Is shorting worth it?

There has not been much discussion in a while about shorting and models around them. Is shorting even worth the effort? Do the challenges around estimating availability and borrowing costs pose to great an issue?

Issues of availability and borrowing costs, while interesting, are not the most important. The most important issue is that shorting dramatically increases your chances of going broke. You’d have to be wildly confident in your model to assume you’d effectively mitigated that risk.

I am speaking to a short model as part of an overall long/short portfolio with a large enough number of positions (40+) to mitigate stock specific risk.

I have some experience with shorting (in a portfolio of around 50 positions as part of a long-short portfolio).
I work with Interactive brokers. The availability is good and borrowing costs are OK for almost all stocks except for many small cap (Borrowing cost can easily bee shown as a data item in IB Trader Workstation).
Borrowing costs are unavailable in Portfolio123, so you have to estimate. With experience, this is possible knowing the type of stocks your system wants to short.
Assuming your system shorts mainly small caps, you will have to go down the rankings to find shorting stocks with reasonable borrowing costs.
So, in back-testing test to see how your short system is doing with lower ranked stocks (and of course input the appropriate borrowing cost).

The stock specific risk isn’t the risk I’m referring to. I’m referring to model specification risk.
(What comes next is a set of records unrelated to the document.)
Computed values

When K3AgCd2F9 [P-3m1] is calculated with DFT (r2SCAN), the average volume per atom is 16.7 A^3/atom. When CsY(NH2)4 [C2/c] is calculated with hybrid DFT (HSE06), the calculated Eg is 3.94 eV. When ZnV3(P2O7)2 [P2_1/c] is calculated with r²SCAN+U shifted to the HSE06 gap, the long-wavelength index of refraction is 1.78, the clamped-ion dielectric permittivity ε(∞) is 3.15, the refractive index at 589 nm is 1.80, the Δn(λ → ∞) is 0.032, the birefringence Δn at 589 nm is 0.040 and the direct absorption edge (α = 1 μm⁻¹) is 3.24 eV. When Ti4Co3Rh [R-3m] is calculated with DFT (r2SCAN), the PDOS(EF) of titanium 3d orbitals per eV per atom of Ti is 0.94, the PDOS(EF) of cobalt 3d orbitals per eV per atom of Co is 0.25 and the PDOS(EF) of rhodium 4d orbitals per eV per atom of Rh is 0.18. We ran DFT (r2SCAN) on La3Ru2Ga9 [Immm] and found that its smallest gallium–gallium separation d_min is 2.58 Å, its Ru–Ga nearest-neighbor distance is 2.61 Å, its La–Ru nearest-neighbor distance is 3.08 Å and its La–Ga nearest-neighbor distance is 3.15 Å. When Ca2Ni3ZnP4 [P-4m2] is calculated with DFT (r2SCAN), the principal EFG component Vzz at the Ca site is 0.84 ×10²¹ V/m², the calcium electric field gradient (EFG) asymmetry parameter is 0.60, the unsigned quadrupole coupling constant (QCC) of Ca is 0.827 MHz, the highest ν_NQR(Ca) is 0.170 MHz, the principal EFG component Vzz at the Zn site is -0.19 ×10²¹ V/m² and the zinc electric field gradient (EFG) asymmetry parameter is 0.00. When ScTa2Co9 [R-3m] is calculated with DFT (r2SCAN), the smallest cobalt–cobalt separation d_min is 2.36 Å, the Sc–Co nearest-neighbor distance is 2.74 Å and the Ta–Co nearest-neighbor distance is 2.75 Å. We ran DFT (r2SCAN) on Zr2V4Al3N3 [C2/c] and found that its V–N nearest-neighbor distance is 1.98 Å, its Zr–N nearest-neighbor distance is 2.27 Å and its smallest aluminum–aluminum separation d_min is 2.61 Å.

Computed values

- reduced-density amorphous InGaZnO4 (ρ = 5.24 g cm⁻³), O atom (bonded to 2 Ga and 1 Zn; 3.93 Å from the defect) at interstitial H (charge -1; as H on metal; nearest metals In at 1.8 Å, In at 2.8 Å, Ga at 3.0 Å, Zn at 3.2 Å and In at 3.3 Å): r²SCAN (remark: not checked against measurements; a learned potential made the glass; usually not the lowest form at this charge; includes a lasting rearrangement of the glass; without the cell's charged background, about 0.2 eV higher per unit of positive charge; with the core hole its sign may differ) initial-state O 1s binding energy relative to the average for oxygen in the defect-free film 0.46 eV, O 1s BE shift (initial state only, same atom, defective minus pristine) 0.07 eV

Simulation summary

We ran WC on ZrTi3Si4 [#11] (+2.25% uniaxial strain along [010]) (remark: doubtful: the average over energy may be far from the value at the Fermi level itself, and can even change the other way) and found that its mean density of states in a window of roughly ±0.4 eV centred on EF is 0.404 states/eV per atom.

With PET-OMat-S (machine-learned potential), we obtain for a neutral Fe-on-Mn antisite defect (Fe_{Mn}) (site 2 of 2) in orthorhombic Mn₃FeNi₁₂ (Cmmm, No. 65) (32-atom simulation cell, with respect to the elemental phases) an energy of formation of 0.15 eV.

DFT results

| Crystal | Symmetry | Case | Theory | Volume [Å³/atom] |
|---|---|---|---|---|
| In<sub>2</sub>P<sub>3</sub>N<sub>5</sub> | I-4m2 | P = 2 GPa | PBEsol | 12.2 |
According to r2SCAN+D3(BJ), orthorhombic LaIBr2 [Cmc2_1] (under uniaxial strain of +2% in the [100] direction) has a strain energy of 1.995 meV atom⁻¹ and a longitudinal stress in uniaxial tension (+) or compression (−) of 0.916 GPa. According to DFT-PBEsol, tetragonal Cr2Tl [I4/mmm] has an average volume per atom of 14.6 Å³ per atom. At the PBE0 level, tetragonal Sr2SeH2 [I4/mmm] shows a calculated energy band gap of 3.82 eV. According to DFT (LDA), orthorhombic AuAlSeS [Pma2] has an E_form of -0.62 eV/atom. At the PET-OMAD-S (machine-learned potential) level, tetragonal Mg3Zr [P4/mmm] shows an isotropic shear modulus μ (Hill approximation) of 31.63 GPa, a Hill-averaged Young's modulus of 77.65 GPa, an elastic constant C11 of 80.30 GPa, an elastic constant C12 of 37.88 GPa, an elastic constant C13 of 34.77 GPa and an elastic constant C33 of 58.44 GPa. According to DSH, trigonal Y2In3Ga3N8 [P3m1] has a calculated energy band gap of 1.81 eV. According to PET-OMat-S (machine-learned potential), trigonal In2GaP2Sb [P3m1] has an elastic constant C44 of 24.11 GPa, a ν (Hill average) of 0.292, an empirical Vickers hardness estimate of 3.602 GPa, a longitudinal sound velocity vl (polycrystalline) of 4.103 km s⁻¹, a S-wave velocity of the polycrystalline material of 2.223 km s⁻¹ and an elastic Debye temperature θD of 244.1 K. According to DFT-PBEsol, tetragonal SrAcInO4 [I4mm] (remark: without LO-TO splitting) has a highest-frequency Γ mode without LO–TO splitting of 681 cm-1.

{"formula": "hydroxyl-covered β-Ga₂O₃(010) surface bearing 5.8 terminal and 5.8 bridging OH groups nm⁻²", "case": "reaction O-H* + MgCp2 → O-Mg(C5H5)* + CpH (first ligand exchange), surface cell area 1.37 nm²", "xc": "r2SCAN+rVV10", "length of the new Mg-O bond in the product [Å]": 2.17}
{"formula": "cyclo[CH₂CH₂CHCHCH]* → CpH* + H* on Si-terminated NbSi₂(10-12)", "xc": "r2SCAN+rVV10//rev-vdW-DF2", "remark": "not checked against measurements", "reaction energy (each species adsorbed separately) [eV]": 0.05}
{"formula": "amorphous In-Ga-Zn-O (In:Ga:Zn = 10:1:1)", "case": "In atom (with a share of the trapped electrons; neighbours O at 2.03, 2.15, 2.16 and 2.29 Å; nearest metal In at 3.01 Å; 1.93 Å from the defect) at an O vacancy (charge 0; the missing O was bonded to 4 In; nearest metals In at 1.9 Å, In at 2.1 Å, In at 2.3 Å, In at 2.3 Å and In at 3.4 Å)", "xc": "HSE06 on r2SCAN geometries", "remark": "such values missed their lab check, which had only other elements; a learned potential made the glass", "quadrupole coupling C_Q of ¹¹⁵In [MHz]": -173, "field-gradient asymmetry η": 0.59}
{"formula": "bare W(110)", "case": "(cyclopentadienyl)tris(dimethylamido)zirconium adsorbed on a full inhibitor layer of aniline (bound by aniline → C6H6N* + ½ H2; 2.0 per nm²), less one molecule per cell,, 1.48 nm² cell", "xc": "rev-vdW-DF2//r2SCAN+rVV10", "remark": "not checked against measurements", "molecular adsorption energy (negative if bound) [eV]": -1.24}
{"formula": "rearranged form of bare β-Si3N4(0001), after replacing 2 N by 3 O at 0.7 places per nm²", "case": "reaction 2 N(surface) + 3 H2O(g) → 3 O(surface) + 2 NH3(g), 1.50 nm² cell", "xc": "HSE06//r2SCAN+rVV10", "remark": "not checked against measurements; its edge-sharing tetrahedra may be unusually reactive", "mean reaction energy (from zero up to this coverage) [eV]": -4.50}
{"formula": "wurtzite Al₀.₆₇Sc₀.₃₃N containing 8.33 at.% yttrium relative to total cations", "case": "ε = 0% (biaxial), (0001) film, Al₂₈Sc₁₆Y₄N₄₈ SQS supercell, collective wurtzite-to-wurtzite inversion via the layered-hexagonal geometry", "xc": "r2SCAN", "spontaneous polarization (half the charge switched along c) [μC/cm²]": 102.5}
{"formula": "gas-phase reaction SbMe2(SiH3) → SbMe2 + SiH3", "xc": "CCSD(T)//PBE0-D3(BJ)", "bond dissociation enthalpy at 298 K [kJ/mol]": 241.3}
{"formula": "α-cristobalite SiO₂(101) surface with 4.9 single silanol groups per nm²", "case": "band of the torsion of OH bonded to Hf (one mode per cell) at the reacting site before the step Hf-O-H* + HfCl4 → Hf-O-HfCl3* + HCl (earlier: HfCl4 binds at O-H and loses Cl as HCl, then H2O replaces the grafted group's Cl with OH, releasing HCl (three times)), 1.6 nm² supercell", "xc": "r2SCAN+rVV10", "remark": "such values missed their lab check in r2SCAN+rVV10; less sure, as it couples to atoms that were held", "harmonic wavenumber [cm-1]": 429, "harmonic wavenumber with D in place of H [cm-1]": 327}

Task: estimate the r2SCAN result for the (001) surface of MgB2C2 (Cmce).
Answer: surface energy 1.65 J/m²

Task: estimate the r2SCAN result for the (321) surface of La4Rh3 (I-43d).
Answer: surface energy 0.93 J/m²

Task: estimate the r2SCAN result for monoclinic Bi1 K1 O2(010) surface (C2/c).
Answer: surface energy 0.20 J/m²

Task: estimate the r2SCAN result for the (310) surface of Ta4Nb4Ru (C2/m).
Answer: surface energy 2.51 J/m²

Task: estimate the r2SCAN+rVV10 result for cubic Bi12 Ir4 Sr1(100) surface (Im-3).
Answer: surface energy 0.80 J/m²

Task: estimate the r2SCAN result for cubic In1 Pd1 Sc2(110) surface (Fm-3m).
Answer: surface energy 1.05 J/m²

Task: estimate the RPBE result for the (010) surface of CuCd2InSe4 (Cm).
Answer: surface energy 0.16 J/m²

Q: What does r2SCAN give for stannite Cu2HgSiTe4(001) surface (remark: may be polar)?
A: The surface energy is 0.78 J/m².

Q: What does r2SCAN give for the (11-23) surface of CaMg3(CO3)4 (R32)?
A: The surface energy is 0.77 J/m².

Task: estimate the r2SCAN result for triclinic Ag1 Ga1 S5 Zn3(011) surface (P1).
Answer: surface energy 0.38 J/m²

Task: estimate the r2SCAN+rVV10 result for cubic Na8 Sb4 Sn1(111) surface (Fd-3m) (another termination) (remark: may be polar).
Answer: surface energy 0.33 J/m²

Task: estimate the r2SCAN result for the (116) surface of TiPt7 (I4/mmm).
Answer: surface energy 1.95 J/m²

Task: estimate the r2SCAN+rVV10 result for the (1-10) surface of CoIn3Al8Sb12 (P1).
Answer: surface energy 0.82 J/m²

Task: estimate the r2SCAN result for orthorhombic Hf1 S4 Sr2(201) surface (Pbam).
Answer: surface energy 0.39 J/m²

Task: estimate the r2SCAN+rVV10 result for hexagonal Nb1 P1(10-11) surface (P-6m2).
Answer: surface energy 2.46 J/m²

Task: estimate the r2SCAN+D4 result for the (0001) surface of Bi2SbTe3 (P-3m1).
Answer: surface energy 0.13 J/m²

Computed values

Formula  Space group  System  Theory  Remark  E_opt (vertical), electron photoionization to the conduction band from charge 0 [eV]
monoclinic HfO2  P21/c  F on O's site, on the O site with 3 Hf neighbours at a mean 2.08 Å, net spin 0 μB at charge +1 and 1 μB at charge 0  hybrid DFT (HSE06)  such energies were too low in their lab check  1.20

DFT results

compound	case	theory	remark	Bader net atomic charge (NAC) of Al [e]	Σq_Bader over the ligands [e]	outward relaxation of the Al atom [Å]	shortest bond distance from the Al atom to the surface [Å]	number of remaining Al–surface bonds
bare amorphous Al2O3	top Al atom (originally bonded to 3 O) carrying 2 CF3COO (the surface has 2 H on its O atoms), 1.11 nm² cell	r2SCAN+rVV10	one patch of a glass that a learned potential made	2.60	-1.80	0.73	1.76	3
amorphous AlF3	top Al atom (originally bonded to 5 F) carrying 1 HCOO (the surface has 1 F fewer), cell area 1.39 nm²	r2SCAN+rVV10	one site of one small amorphous model	2.64	-0.85	0.11	1.81	3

If you pick 40 stocks in your long/short portfolio based on 1 model, and that model is temporarily wrong and you experience a 50% drawdown in your long/short portfolio, you are now bankrupt. If you are long only using no margin, and you experience a 50% drawdown due to your model being temporarily wrong, you still have half your money.

In my opinion shorting is a bad, bad, bad idea for individual investors and you should not ever do it. Just because it has worked in the past does not make it a good idea. Institutional investors have some protection because their exposure is limited to the funds they invested as LPs in whatever hedge fund or CTA is doing the shorting, but as an individual you do not have that same benefit if the shorting is happening in your personal account.

This has been said before on these boards and I believe it to be true. The best hedge is cash. Yes you can come up with some great back test shorting or hedging. But in real time with my money the best hedge is cash. You will eventually shoot yourself in the foot trying to make up some extra ground shorting. I don’t think it is worth it. Too many moving parts.

Shorting is definitely a good idea as long as you have some alpha. You don’t even need to profit on your shorts to increase your portfolio risk-adjusted return, since shorts will be inversely correlated to the rest of your portfolio.

Sometimes - you can buy and short stocks in the same industry, and trade just the spread between the two stocks. I have done this very successfully.

Only true if you know with absolute certainty that your alpha will not turn negative tomorrow. If you are that certain, you are probably more confident than you should be.

You are confusing volatility and risk. Volatility is what happened, risk is what could have happened (likelihood x impact). Volatility can be measured ex post, risk cannot. By way of example, if you go out and get terribly drunk and then drive home without crashing your car and killing anyone, that does not make driving drunk just as safe as driving sober.

I know I’m being a real buzzkill about this because the prospect of having a perfect looking exponential return curve that sails straight through crashes and recessions is super exciting. But the kinds of biases on display here can be ruinous and so I feel obligated to point that out. That is super boring (I know) so I apologize for that.

Great comment !!
Thank You.

“the prospect of having a perfect looking exponential return curve that sails straight through crashes and recessions is super exciting. But the kinds of biases on display here can be ruinous”

… In 2008, I had a mkt neutral portfolio…half long and half short. I was short a bunch of finance and bank stuff. Seems like that would be great. My longs started getting killed, no surprise. But my shorts barely fell and my losses got surprisingly big. I was shocked. A temporary short sell ban hurt me plus funds were massively deleveraging their portfolios… covering shorts and selling longs…and I obviously owned the same types of value stocks.

I still short all the time. But you gotta be careful!

The risk of shorting can be managed just like any other risk. I find shorting dramatically reduces my risk and I’ve been doing this for decades.

Thanks all for the inputs. I think overall holding a portion of the portfolio in cash or intermediate treasuries is better choice than trying to manage a short book. There seems to be alpha available in shorting small caps, but the cost to borrow and availability would be a major headwind.

If you are looking to hedge, then I would suggest shorting via ETFs. It avoids many of the pitfalls and costs associated with specific stocks. There are more to choose from than in the past and you can do some correlation work based on what your longs look like. There is no free lunch of course, as you do have the underlying costs of the derivatives used on the inverse side. I agree 100% with what others have said in that it isn’t easy and it can be dangerous.

I promise that the following question is not sarcasm. Would you be willing to explain how taking a position with unlimited downside reduces your risk? I understand that in practice it has lowered your volatility and perhaps raised your realized returns. But how has it reduced the likelihood that you could have sustained an unfavorable outcome?